Here are a few important things that Dr. Heidkamp conveniently failed to mention when we signed up for this trip:

  1. We’d be fording frigid rivers on foot (at 1 am and with disastrous but hilarious results).
  2. We’d be surrounded by angry Arctic Terns who find pleasure in dive bombing and pecking unprotected heads.
  3. Iceland doesn’t believe in common roadside safety features such as guard rails.

Hope and Peter Drenched

Despite wet boots, sore heads, and mild strokes from straddling cliffs in our sweatbox vehicles, we have all enjoyed another beautiful day in Iceland. After departing from our beloved Berunes Hostel, we enjoyed a packed car ride past waterfalls, striated mountainsides, and through one extremely long tunnel, which has been the only bit of darkness experienced since our arrival on Sunday.

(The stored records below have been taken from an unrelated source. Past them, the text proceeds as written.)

Crystal & Symmetry & System & Method & Remark & Energy relative to the unstrained cell [meV/atom] \\
\hline
NiPtFe₂ & Cmmm & -3% equibiaxial strain in (010) & DFT-PBEsol & doubtful & 27.94 \\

Calculated properties

formula & space group & system & theory & theoretical band gap [eV] & lab value \\
\hline
GeSeTe & Immm, No. 71 & pressurized to 4.5 GPa & HSE06+D3(BJ) & 0.00 & - \\
Ti2FeCu9 & P4/mmm & - & GGA-PBEsol & 0.00 & - \\
MgGeO$_{3}$ & Pbca, No. 61 & - & rev-vdW-DF2 & 3.16 & optical gap = 5.68 eV (polycrystal, 295 K, diffuse reflectance) \\
La$_{3}$Mn$_{2}$N$_{3}$P$_{2}$ & I4/mmm, No. 139 & - & HSE06 & 0.00 & - \\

A sheet of TaMoAs2I2 (space group Cm, #8) (2L) was studied in DFT (LDA), where its near-Fermi-level density of states (DOS, window half-width ≈ 0.2 eV) equals 0.419 states/eV per atom.
A neutral Sc vacancy (VSc) in ScCd3 (space group P63/mmc, #194) (24-atom cell, Cd-rich growth conditions) was studied in PET-OMAD-S (machine-learned potential), where its formation energy equals 0.57 eV.
Mg2CdHg2S2Te3(010) surface (space group Cm, #8) (d_slab = 4.4 Å) was studied in DFT-r2SCAN, where its E_vac − E_VBM equals 5.90 eV.
A neutral O vacancy (site 2 of 2) in IrO2 (space group Cmmm) (under +1% of biaxial strain in the (110) plane, 24-atom cell) was studied in DFT-PBEsol, where its near-Fermi-level density of states (DOS, window half-width ≈ 0.4 eV) equals 0.487 states/eV per atom.
Within optB86b-vdW, InGaNAs(11-20) surface (space group P3m1, #156) (d_slab = 3.7 Å) is found to have an E_vac − E_VBM of 5.44 eV.
Co2Ni (space group P-3m1, #164) was studied in MEAM (force field) (remark: without LO-TO splitting), where its highest Γ-point phonon frequency equals 268 cm⁻¹.
rock-salt ThS(110) surface (d_slab = 6.0 Å) was studied in DFT-PBEsol, where its workfunction equals 3.13 eV. When ThS (Fm-3m) is measured, the work function is 3.4 eV (Richardson value, A = 100 A/cm2K2, thermionic emission).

We were then given a guided tour through the Alcoa Aluminum Plant, which ended with our first giant meal of the trip at the plant’s canteen. We continued our drive after lunch, stopping at Karahnjukar Power Plant and Fljotsdalur Station briefly, before soaking at Laugarfell Hot Spring and eating soup and bread. Our final drive in the stinkmobiles ended, and we were left on the side of a winding gravel road to make a 3 km hike.

Hike to Skalanes

 

The trek to Skalanes is where things really got interesting, ending in near hypothermia (only if you ask Hope), drenched pants, and one great story.

We have arrived at Skalanes, with a heightened respect for beds and an awe-inspiring view.

Iceland

By Charlie Comstock & Alexa Gorlick

From Skaftafell National Park to Berunes

After awaking from the longest sleep we intend on getting on the trip, we immediately began to dissemble our twenty person tent, which was much easier than putting it together. We packed up the vans and were on the road by 9am.

Our first destination was Kviárjökull, a glacier that is home to some of the largest moraines in Europe! A moraine is a deposit of sediments that shows where a glacier once stood. Here we took part in a field lab, where we measured the size of lichen attached to the rocks, to discover approximately how old the moraines are.

After a few hours of driving we arrived at our next expedition, a glacial lagoon called, Jökulsárlón. Here we saw vivid blue waters, with blue icebergs floating in the distance. One of our schoolmates from LJMU, Liverpool was even daring enough to step in the frigid waters!

After this we then visited a beach called Hvalnes, where we took a quick break to stretch our legs and discovered round, smooth black rocks made up the shore of the beach.

Then we visited Djúpivogur, a small fishing village that has a population of about 350 people. The village consists of many young close-knit families that depend on the fishing and tourist industries to survive. We wanted to find out some firsthand information about the town, so we decided to talk to a couple of locals. Our first victim was not a local and happened to be a tourist from Sweden.

We enjoyed each other’s company as we walked back to the center of town. Upon saying our good-byes to each other she cheerfully let us know that we were “typical Americans and a little chatty.” After putting our money together at a local shop, we purchased pasta and sauce to make a family dinner in Berunes. We just arrived to the hostel, and we are so pleased with the accommodations. We can’t wait to spend the night in Berunes but it’s also dinner time here so we have to talk to you tomorrow!